The Ministry has initiated the total of 2,041 procedures with the administrative agencies, most of them (1,752) based on Article 94 of the Law on Housing Relations. The total of 2,401 procedures were instigated with regular Courts, out of which 2,011 on the basis of Article 99 of this Law due to the fact that the apartments were not used for more than six months and 390 on the basis of Article 102a due to participation in enemy activities against the Republic of Croatia. There were 246 evictions from army apartments, out of which 220 based on Article 94. According to the Report of the Ministry of Defense dated November 1994, out of the total of 38,924 apartments it controls, in 474 are held by tenants based on decisions of the former JNA issued after July 24, 1991, and 355 are used by tenants based on exchange of apartments approved by the former JNA also after July 24, 1991. Tenants with no document what so ever occupy 3,272 apartments. These data indicate that the Ministry of Defense has started with eviction of tenants whose rights should be either challenged or verified by a court procedure according to the opinion of the Constitutional Court, although at the same time there are five times more apartments whose situation is quite clear - their tenants have moved into them with no documents at all. This just verifies the fact that state agencies have determined political, social and moral priorities even in evictions, and then accordingly implemented specific legal provisions. Since these provisions are not precise and understated because they have been taken over from the former system and supplemented, they can be interpreted ambiguously, and referring to them and the rule of law is in the least irrelevant.

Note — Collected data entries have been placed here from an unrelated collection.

Surrogate-model predictions

monoclinic HfO2 in P21/c, B on Hf's site next to Nb on Hf's site by surrogate HSE06 (remark: shallow levels aren't counted) → transition level for +1/0 relative to the VBM 0.76 eV
SiC, Si-site Cl with an adjacent Si vacancy [0], 4H by ML-r2SCAN → migration barrier 4.91 eV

Estimates for ideal, clean interfaces

[ML-r2SCAN+rVV10] I4/mcm Ta2Ni(101) on P21/c Ca3WO6(10-1) (remark: this method failed a lab check: work of separation): work of separation = 2.24 J/m²
[ML-r2SCAN+rVV10] hexagonal ZrB2(0001)/cubic AlSb(111)A interface (remark: this method failed a lab check: work of separation): work of separation = 2.88 J/m²
[ML-r2SCAN+rVV10] rutile IrO2(110)/trigonal CaMg2N2(0001) interface (remark: this method failed a lab check: work of separation): work of separation = 1.79 J/m²
[ML-r2SCAN+rVV10] tetragonal NbP(001)/cubic BaSe(100) interface (remark: this method failed a lab check: work of separation): work of separation = 1.4 J/m²
[ML-r2SCAN+rVV10] CrB-type NiB(010)/rhombohedral SrNiF6(11-20) interface (remark: this method failed a lab check: work of separation): work of separation = 1.92 J/m²
[ML-r2SCAN+rVV10] cubic Laves phase ZrW2(110)/tetragonal CuAlS2(110) interface (remark: this method failed a lab check: work of separation): work of separation = 2.78 J/m²
[ML-r2SCAN+rVV10] cubic NbO(100)/monoclinic Ir4Si5(001) interface: work of separation = 3.73 J/m²
[ML-r2SCAN+rVV10] CsCl-type SmRh(100)/body-centered tetragonal In(101) interface: work of separation = 2.91 J/m²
Estimates for ideal, clean interfaces

| crystal | method | work of separation [J/m²] |
|---|---|---|
| film of ZrGe(110) on ZrSi₂(010) | ML-predicted r2SCAN+rVV10 | 2.61 |
| Fm-3m Pd(110) on Fm-3m Ca(110) | ML-predicted r2SCAN+rVV10 | 3.73 |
Machine-learning estimates, not calculations

At the ML-estimated HSE06 level, F on O's site next to Te on O's site in rutile SnO2 (remark: shallow levels aren't counted) shows an energy of the +7/+5 transition below the conduction band bottom of 2.61 eV.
Estimated by a model fitted to DFT

[ML-predicted r2SCAN+rVV10] TaB (001) [Cmcm] with a Ni3N (11-21) [P6322] overlayer: work of interfacial separation = 4.96 J/m2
Estimates for ideal, clean interfaces

film of tetragonal MnGa(001) on tetragonal AgInS<sub>2</sub>(101) by ML-estimated r²SCAN+rVV10 (remark: this method failed a lab check: work of separation) → work of separation 2.19 J/m²
Fm-3m Co2MnSi(111) on Pnma GeSe(100) by ML-estimated r²SCAN+rVV10 (remark: this method failed a lab check: work of separation) → work of separation 2.36 J/m²
film of Chevrel-phase Mo<sub>3</sub>Te<sub>4</sub>(10-11) on cubic TaC(100) by ML-estimated r²SCAN+rVV10 → work of separation 1 J/m²
Pm-3m Cu3Au(100) on P-6m2 MoC(10-11) by ML-estimated r²SCAN+rVV10 → work of separation 3.37 J/m²
P-31m CdAs2O6(10-10) on I4/mmm Sr4As2O(001) by ML-estimated r²SCAN+rVV10 → work of separation 1.53 J/m²
film of orthorhombic YSi(010) on tetragonal PdHg(110) by ML-estimated r²SCAN+rVV10 → work of separation 2.16 J/m²
film of orthorhombic RuB<sub>2</sub>(001) on cubic PtSn<sub>2</sub>(111) by ML-estimated r²SCAN+rVV10 → work of separation 2.5 J/m²
Fm-3m TaN(100) on P42/nmc ZrO2(001) by ML-estimated r²SCAN+rVV10 (remark: this method failed a lab check: work of separation) → work of separation 2.22 J/m²
film of orthorhombic YGe(010) on orthorhombic Ta<sub>5</sub>B<sub>6</sub>(010) by ML-estimated r²SCAN+rVV10 → work of separation 3.49 J/m²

In such circumstances there is no rule of law, nor the principle of division of power to legislative, executive and judicial, nor the principle of equality of citizens in front of the courts and other state agencies. When state agencies allowed numerous committees for housing and individuals to issue decisions for moving into state-owned empty apartments (and not just them), most frequently arbitrarily, they stimulated anarchy the result of which is that now in almost two thirds of the apartments are tenants who have moved in without any papers. Subsequent establishment of criteria following political, social and moral priorities, and even needs of the Croatian army or other institutions of the state, can result in nothing but in numerous new injustices even when they refer to various legal solutions. Even if the assessments of Prof. Gojko Bezovan that at the moment Croatia is short of 300 thousand apartments is just partially correct, in the conditions of state voluntarism, cloned laws, crippled judiciary and what not, conflicts and injustices concerning housing problems will continue in Croatia for a long time. That is why the present harmonization of a single Aricle of the Law on Housing Relations with the Constitution is usually reduced down to a polygon for political skirmishing. And, those who are feeble and in the minority will of course pay the bill, since they are more or less also politically inapt.